HOW TO COMPLETE THIS TASK:
Verbatim, and with nothing else, reproduce the data below from its first line through the line containing "We ran r²SCAN on hexagonal".

DATA TO USE:
When orthorhombic PdRbCsBr5Cl (Imm2, orthorhombic) is calculated with rev-vdW-DF2, the atomic volume is 32 Å3/atom.

When trigonal ordered Cd0.5Hg0.5S (P3m1, trigonal) (-2% uniaxial strain along [0001]) is calculated with Stillinger-Weber (force field), the lowest optical-branch frequency at the BZ center (negative for an imaginary mode) is 74.85 cm-1.

We ran PBE on monoclinic Cu4Mn5As4 (C2/m, monoclinic) and found that its lattice parameter a is 13.87 Å, its b-axis length is 3.724 Å, its unit-cell edge length c is 9.902 Å and its ∠(a, c) of the conventional cell is 134.3 degrees.

As measured, Sc2O3 (Ia-3) has a volume of 11.89 Å³/atom (296 K, diffraction). When monoclinic Sc2O3 (C2/m, monoclinic) is calculated with r²SCAN+rVV10, the atomic volume is 12 Å3/atom.

We ran r²SCAN on hexagonal Zr2CTe (P63/mmc, hexagonal) and found that its crystallographic density D_x is 7.326 g/cm3, its mean nearest-neighbour distance is 2.520 Å, its lattice parameter a is 3.564 Å, its unit-cell edge length c is 13.28 Å and its mean bond length between the Te site and its 6 nearest neighbours is 2.971 Å.

Experimentally, unstrained SiO2 (P6222) has a volume of 13.23 Å³/atom (diffraction). We ran r²SCAN+D3(BJ) on hexagonal SiO2 (P6222, hexagonal) (+1.5% uniaxial strain along [1-100]) and found that its atomic volume is 14 Å3/atom.

When Ru2CuNi (P2/m) (at 5 GPa) is calculated with LDA, the atomic volume is 12 Å3/atom.

Experiment gives ZrN (Fm-3m) a formation enthalpy of -364.91 kJ/mol (298 K). When rock-salt ZrN is calculated with TPSS, the ΔE_f is -1.9 eV/atom.

When trigonal ordered Ga0.5Al0.5Sb (P3m1, trigonal) is calculated with PBEsol, the atomic volume is 29 Å3/atom.

When rhombohedral AlBNAs (R3m, rhombohedral) is calculated with r²SCAN, the ΔE_f is -0.3 eV/atom.

When trigonal Ga2AlIn3As6 (P31m, trigonal) is calculated with PET-OMAD-S (machine-learned potential), the second-order elastic constant C44 is 25.45 GPa, the Hill-averaged Poisson ratio is 0.287, the empirically estimated Vickers hardness is 4.431 GPa, the longitudinal wave speed c_L in a polycrystal is 4.344 km/s, the polycrystalline shear wave velocity is 2.372 km/s and the Debye temperature derived from elastic moduli is 267.7 K.

When rhombohedral YLiNCl (R3m, rhombohedral) is calculated with PET-OMat-S+D3(BJ) (machine-learned potential) (remark: without LO-TO splitting), the highest phonon wavenumber at q = 0 (without LO–TO splitting) is 452 cm-1.

We ran PBE on rhombohedral Sn2Si3C2Ge3 (R3m, rhombohedral) and found that its ΔE_f is 0.4 eV/atom.

When orthorhombic W2Ta2C3N (Fmm2, orthorhombic) (-4.5% biaxial strain in the (001) plane, other dimensions held) is calculated with PBE, the mean nearest-neighbour distance is 2.143 Å, the shortest center-to-vertex distance in the N coordination polyhedron is 2.155 Å and the d_max from N to its first coordination shell is 2.173 Å.

We ran PBEsol+D3(BJ) on I-AuBr (+2% biaxial strain in the (110) plane, other dimensions held) and found that its theoretical band gap is 1.9 eV.

Experimentally, CoVSi (Pnma) has a volume of 12.23 Å³/atom (293 K, diffraction). We ran PET-OMat-S (machine-learned potential) on cubic CoVSi (F-43m, cubic) and found that its atomic volume is 13 Å3/atom.

When rhombohedral ordered Si2.5Ge0.5C2 (R3m, rhombohedral) is calculated with PBEsol, the lattice parameter a is 3.053 Å, the unit-cell edge length c is 44.45 Å, the crystallographic density D_x is 3.624 g/cm3 and the mean nearest-neighbour distance is 1.939 Å.

When GaAlBAs3 (P3m1) (+1.6% biaxial strain in the (0001) plane, other dimensions held) is calculated with PBE (remark: doubtful: the gap is so narrow that the bands may be crossed or inverted), the theoretical band gap is 0.1 eV.

Experimentally, Cu (Fm-3m) at ambient pressure has a melting point of 1083 °C (annealed). We ran PBEsol on fcc Cu (at 1.5 GPa) and found that its density of states within about 0.2 eV of the Fermi energy is 0.294 states/eV per atom, its average Fermi velocity is 11.01 10⁵ m/s and its melting point is 1446 K.

We ran optB86b-vdW on tetragonal GaPb (I-4m2, tetragonal) and found that its ΔE_f is 0.2 eV/atom.

When hexagonal ordered Ta0.5Nb0.5C (P-6m2, hexagonal) is calculated with AM05, the density of states within about 0.2 eV of the Fermi energy is 0.421 states/eV per atom and the average Fermi velocity is 6.327 10⁵ m/s.

When rhombohedral AlHf5SiC3 (R3m, rhombohedral) is calculated with r²SCAN (remark: doubtful: it includes the strain energy of another functional's geometry), the ΔE_f is -0.9 eV/atom.

When B5Sb3As2 (Imm2) is calculated with LDA, the theoretical band gap is 0.6 eV.

We ran PBE on a 2D sheet of GaSe (+0.5% uniaxial strain along a shortest lattice vector) and found that its ΔE vs. the undeformed cell is 0.102 meV per atom and its uniaxial stress (tension positive) is 0.324 N/m.

We ran LDA on rhombohedral Al3Cu (R-3m, rhombohedral) (+1.5% biaxial strain in the (11-20) plane) and found that its density of states within about 0.2 eV of the Fermi energy is 0.356 states/eV per atom and its average Fermi velocity is 10.34 10⁵ m/s.

We ran PBEsol on trigonal VNaS2 (P-3m1, trigonal) and found that its ΔE_f is -1.0 eV/atom.

When monoclinic Al3GaZn2O8 (Cm, monoclinic) (-4.5% biaxial strain in the (010) plane, other dimensions held) is calculated with LDA, the ΔE vs. the undeformed cell is 65.67 meV per atom and the avg. in-plane stress (+ = tension) is -25.66 GPa.

We ran PBEsol on cubic Sr3SbCl3 (Pm-3m, cubic) and found that its second-order elastic constant C44 is 12.75 GPa, its Hill-averaged Poisson ratio is 0.239, its longitudinal wave speed c_L in a polycrystal is 4.035 km/s, its polycrystalline shear wave velocity is 2.361 km/s and its Debye temperature derived from elastic moduli is 240.2 K.

We ran PBE on orthorhombic ordered WGe0.5Si1.5 (Amm2, orthorhombic) (+1.5% biaxial strain in the (100) plane) and found that its density of states within about 0.2 eV of the Fermi energy is 0.156 states/eV per atom, its ΔE vs. the undeformed cell is 10.00 meV per atom and its avg. in-plane stress (+ = tension) is 7.159 GPa.

We ran revTPSS on Pb8S3Se3Te2 (Pm) (remark: doubtful) and found that its hole effective mass m_h* harmonically averaged over directions is 0.258 m₀.

We ran r²SCAN on cubic Al2CoRu (Fm-3m, cubic) (remark: doubtful) and found that its density of states within about 0.2 eV of the Fermi energy is 0.372 states/eV per atom.

We ran PBEsol on Hf2NbVN4 (C2/m) (+1.6% uniaxial strain along [010]) and found that its d_max from N to its first coordination shell is 2.241 Å and its average strain perpendicular to the loading direction is -0.447 %.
First-principles data

Formula; Space group; System; Method; Remark; Result; lab value
LaAgSi; I4₁md, #109; +1.2% biaxial strain in the (001) plane; DFT-r2SCAN; -; frequency of the lowest Γ-point optical mode (negative values denote imaginary frequencies) 68.15 cm-1; -
Ru2Ir2Co; Immm; -; DFT-r2SCAN; -; "electronic DOS in a window of about ±0.2 eV centered on the Fermi energy 0.989 states/eV per atom; spin polarisation in the vicinity of the Fermi level -12.04 %; highest spin magnetic moment among all atomic sites 1.736 μB"; -
Sc₂Au₃Zn; P3̄m1, #164; -; DFT-PBEsol; -; calculated VBM–CBM gap 0.00 eV; -
Sn₇Se₅Te₂; R3̄m, #166; -; DFT-r2SCAN; -; frequency of the lowest Γ-point optical mode (negative values denote imaginary frequencies) -55.34 cm-1; -
KHI₂; I4/mcm, #140; +1.5% biaxial strain in the (001) plane; PET-OMat-S (machine-learned potential); -; "total energy per atom referenced to zero strain 1.315 meV/atom; mean in-plane stress (negative in compression) 0.366 GPa"; -
Ga2Al4Sb3As3; Pmm2; -; DFT-PBEsol; -; "v_L (polycrystal) 4.854 km/s; transverse elastic wave velocity in the polycrystal 2.745 km/s; Debye temperature from elastic constants 307.6 K"; -
Ag2CdSiSeTe3; Cm; -1.2% biaxial strain in the (100) plane; DFT-r2SCAN; -; frequency of the lowest Γ-point optical mode (negative values denote imaginary frequencies) 26.57 cm-1; -
YCoAl₅; P4/mmm, #123; +2% uniaxial strain along [100]; DFT-HSE06; -; cell volume per atom 17.2 A^3/atom; -
strontium selenate; I4₁/a, #88; -; DFT-r2SCAN; -; "unit-cell parameter a 5.237 Å; lattice parameter c 12.18 Å; ρ 4.585 g/cm^3; average distance from each atom to its closest neighbor 1.806 Å; minimum distance from Se to its nearest neighbors 1.647 Å; maximum first-shell bond length around selenium 1.647 Å"; SrSeO4 (P21/c): density = 4.25 g/cm³
TiVGe; Pmmn, #59; -; DFT-PBEsol; -; "ρ 6.489 g/cm^3; average distance from each atom to its closest neighbor 2.551 Å; unit-cell parameter a 3.444 Å; length of lattice vector b 3.641 Å; lattice parameter c 6.999 Å; average distance from the V site to its 10 nearest neighbors 2.636 Å"; -
ScHfSnN; P6₃mc, #186; -; DFT-r2SCAN; -; formation energy from the elements -1.28 eV atom⁻¹; -
Cu₂InGaSe₂S₂; Fmm2, #42; -; PET-OMat-S (machine-learned potential); -; cell volume per atom 22.1 A^3/atom; -
Pt₂Cu₂AsPS₄; Cm, #8; -; PET-MAD-S 1.6 (machine-learned potential); -; "transverse elastic wave velocity in the polycrystal 2.349 km/s; Debye temperature from elastic constants 304.4 K"; -
BaIn2Se2Te2; Cccm; -; PET-MAD-S 1.6 (machine-learned potential); -; formation energy from the elements -1.11 eV atom⁻¹; -
InGa₄Sb₃P₂; Imm2, #44; -; PET-MAD-S 1.6+D3(BJ) (machine-learned potential); -; formation energy from the elements -0.26 eV atom⁻¹; -
LiLuSiCO₆; R3, #146; -; WC; -; cell volume per atom 11.1 A^3/atom; -
Ba₂ScBiO₆; R3̄, #148; -2% biaxial strain in the (0001) plane; SevenNet-0 (machine-learned potential); -; cell volume per atom 14.9 A^3/atom; -
Ti₄RhAu; P4/mmm, #123; -; r²SCAN+SOC; -; electronic DOS in a window of about ±0.2 eV centered on the Fermi energy 0.516 states/eV per atom; -
Y₂Ir₂Ga; Immm, #71; -; DFT-HSE06; -; frequency of the lowest Γ-point optical mode (negative values denote imaginary frequencies) 84.74 cm-1; -
Föppl-structure lithium peroxide; -; -; DFT (LDA); -; cell volume per atom 7.6 A^3/atom; volume = 8.37 Å³/atom (diffraction)
Al₂B₃P₄Sb; R3m, #160; -; PBEsol0+SOC; -; cell volume per atom 16.1 A^3/atom; -
ScPtZn; I4mm, #107; -; TM; -; "electronic DOS in a window of about ±0.2 eV centered on the Fermi energy 0.352 states/eV per atom; average Fermi velocity 4.819 10⁵ m/s"; -
K₄IBrCl₂F₄; Amm2, #38; -4.5% biaxial strain in the (001) plane; DFT-PBEsol; -; "total energy per atom referenced to zero strain 8.416 meV/atom; mean in-plane stress (negative in compression) -1.305 GPa"; -
NaAgHgSiSeTe₃; P1, #1; -; DFT-r2SCAN; -; calculated VBM–CBM gap 0.65 eV; -
CoPdNi₄; P2/m, #10; -; DFT-PBEsol; doubtful: it relaxed to a cell whose proportions differ from the given one's by over 8%; net magnetization 0.80 μ_B/atom; -
Pb3Sn3S4Se2; P3m1; +1% uniaxial strain along [0001]; PET-OMat-S (machine-learned potential); -; "total energy per atom referenced to zero strain 0.590 meV/atom; uniaxial normal stress (compression negative) 0.346 GPa"; -
scandium niobate; C2/m, #12; +1.6% biaxial strain in the (001) plane; MACE-MPA-0 (machine-learned potential); -; "total energy per atom referenced to zero strain 6.618 meV/atom; mean in-plane stress (negative in compression) 4.538 GPa"; -
CuAlSn₂O₆; R3, #146; -; DFT-PBEsol; -; cell volume per atom 10.9 A^3/atom; -
MgLaPtAu; R3m, #160; -; BEEF-vdW; -; formation energy from the elements -0.88 eV atom⁻¹; -
BaAuInGe₂; I4mm, #107; -; DFT-r2SCAN; -; cell volume per atom 24.7 A^3/atom; -
Al₃B₂As₅; Imm2, #44; -1.5% biaxial strain in the (100) plane; PBE0; -; calculated min. direct gap 2.175 eV; -
Lu₃AuO₆; P1̄, #2; -; HSE12; -; frequency of the lowest Γ-point optical mode (negative values denote imaginary frequencies) 92.42 cm-1; -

Simulation summary

HSE06 gives orthopyroxene MnGeO3 a lattice parameter a of 5.491 Å, a b-axis length of 19.317 Å and a c-axis lattice parameter of 9.329 Å. In experiments on it, a = 5.437, b = 19.245, c = 9.228 Å (diffraction, on the paper's own axes).
rev-vdW-DF2 predicts that orthorhombic LuFeO3 (space group Pnma) has a lattice parameter a of 5.592 Å, a b-axis length of 7.539 Å and a c-axis lattice parameter of 5.176 Å. Experiment gives it a = 5.547, b = 7.565, c = 5.213 Å (diffraction, on the paper's own axes).
PBE+D3 gives L12 LuPd3 a lattice parameter a of 4.032 Å. Experimentally, it has a = 4.036 Å (diffraction).
PBEsol predicts that K3Cu3Th2S7 (space group Cmcm) has a lattice parameter a of 4.005 Å, a b-axis length of 14.057 Å and a c-axis lattice parameter of 24.358 Å.
PBEsol predicts that Lu5In3 (space group P63/mcm) has a lattice parameter a of 8.758 Å and a c-axis lattice parameter of 6.270 Å.
vdW-DF-cx gives CsSmGeSe4 (space group P212121) a lattice parameter a of 6.666 Å, a b-axis length of 7.048 Å and a c-axis lattice parameter of 18.238 Å. In experiments on it, a = 6.707, b = 7.067, c = 18.334 Å (298 K, diffraction, on the paper's own axes).
rev-vdW-DF2 gives Pb2Nb2O3(SeO3)4 (space group C2/c) a lattice parameter a of 26.739 Å, a b-axis length of 7.041 Å, a c-axis lattice parameter of 7.702 Å and a beta of 94.00 degrees.
r²SCAN predicts that UAl3 (space group Pm-3m) has a lattice parameter a of 4.288 Å. When UAl3 (Pm-3m) is measured, a = 4.287 Å (cubic).
r2SCAN+rVV10 gives HoAu2 (space group I4/mmm) a lattice parameter a of 3.674 Å and a c-axis lattice parameter of 8.923 Å. Measurements on it find a = 3.675 Å (C11 type).
vdW-DF-cx gives rocksalt AgBr a lattice parameter a of 5.708 Å. Experimentally, it has a = 5.767 Å (rock salt).
PBE+D3 gives NdB4 (space group P4/mbm) a lattice parameter a of 7.182 Å and a c-axis lattice parameter of 4.088 Å. In experiments on it, a = 7.22, c = 4.102 Å.
optB88-vdW gives cubic CsPbCl3 (space group Pm-3m) a lattice parameter a of 5.662 Å. When it is measured, a = 5.61 Å (cubic perovskite).
r2SCAN0 predicts that Cs2CdGe3Se8 (space group P212121) has a lattice parameter a of 7.775 Å, a b-axis length of 13.251 Å and a c-axis lattice parameter of 17.898 Å. As measured, it has a = 7.705, b = 12.682, c = 17.821 Å (293 K, diffraction, on the paper's own axes).
r2SCANh predicts that α-Bi2O3 (space group P21/c) has a lattice parameter a of 5.843 Å, a b-axis length of 8.248 Å, a c-axis lattice parameter of 7.518 Å and a beta of 113.07 degrees. In experiments on it, a = 5.849, b = 8.166, c = 7.51 Å (monoclinic alpha, P21/c setting, on the paper's own axes).
r2SCAN+D3 predicts that M'-YTaO4 (space group P2/c) has a lattice parameter a of 5.105 Å, a b-axis length of 5.430 Å, a c-axis lattice parameter of 5.294 Å and a beta of 96.45 degrees. Measurements on it find a = 5.109, c = 5.296 Å (powder, synchrotron X-ray diffraction, on the paper's own axes).
r2SCAN+D4 gives hcp Tc (space group P63/mmc) a lattice parameter a of 2.731 Å and a c-axis lattice parameter of 4.372 Å. Experimentally, it has a = 2.741, c = 4.398 Å (hcp, 298 K).
rVV10 predicts that MnI2 (space group P-3m1) has a lattice parameter a of 4.152 Å and a c-axis lattice parameter of 6.750 Å. In experiments on it, a = 4.16 Å.
B3LYP gives B6P (space group R-3m) a lattice parameter a of 5.990 Å and a c-axis lattice parameter of 11.862 Å. Experiment gives it a = 5.989, c = 11.859 Å (powder X-ray diffraction).
r2SCAN+D4 gives beta-FeB (space group Pnma) a lattice parameter a of 5.461 Å, a b-axis length of 2.919 Å and a c-axis lattice parameter of 4.034 Å. Measurements on it find a = 5.501, b = 2.948, c = 4.06 Å (powder X-ray diffraction, on the paper's own axes).
LAK predicts that CdSiP2 (space group I-42d) has a lattice parameter a of 5.769 Å and a c-axis lattice parameter of 10.533 Å. As measured, CdSiP2 (I-42d) has a = 5.678, c = 10.431 Å (chalcopyrite, 298 K).
HSEsol predicts that LaIr3 (space group R-3m) has a lattice parameter a of 5.323 Å and a c-axis lattice parameter of 26.288 Å. As measured, LaIr3 (R-3m) has a = 5.32, c = 26.34 Å (rhombohedral PuNi3 type, hexagonal setting, diffraction).
RPBE predicts that Ti2Ag (space group I4/mmm) has a lattice parameter a of 2.973 Å and a c-axis lattice parameter of 12.166 Å. Measurements on it find a = 2.95 Å (MoSi2 type (C11b)).
BEEF-vdW predicts that cubic Hf3N4 (space group I-43d) has a lattice parameter a of 6.738 Å. When Hf3N4 (I-43d) is measured, a = 6.702 Å (powder).
optB88-vdW predicts that Cs (space group Fm-3m) has a lattice parameter a of 7.461 Å.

WRITTEN SOLUTION:
When orthorhombic PdRbCsBr5Cl (Imm2, orthorhombic) is calculated with rev-vdW-DF2, the atomic volume is 32 Å3/atom.

When trigonal ordered Cd0.5Hg0.5S (P3m1, trigonal) (-2% uniaxial strain along [0001]) is calculated with Stillinger-Weber (force field), the lowest optical-branch frequency at the BZ center (negative for an imaginary mode) is 74.85 cm-1.

We ran PBE on monoclinic Cu4Mn5As4 (C2/m, monoclinic) and found that its lattice parameter a is 13.87 Å, its b-axis length is 3.724 Å, its unit-cell edge length c is 9.902 Å and its ∠(a, c) of the conventional cell is 134.3 degrees.

As measured, Sc2O3 (Ia-3) has a volume of 11.89 Å³/atom (296 K, diffraction). When monoclinic Sc2O3 (C2/m, monoclinic) is calculated with r²SCAN+rVV10, the atomic volume is 12 Å3/atom.

We ran r²SCAN on hexagonal Zr2CTe (P63/mmc, hexagonal) and found that its crystallographic density D_x is 7.326 g/cm3, its mean nearest-neighbour distance is 2.520 Å, its lattice parameter a is 3.564 Å, its unit-cell edge length c is 13.28 Å and its mean bond length between the Te site and its 6 nearest neighbours is 2.971 Å.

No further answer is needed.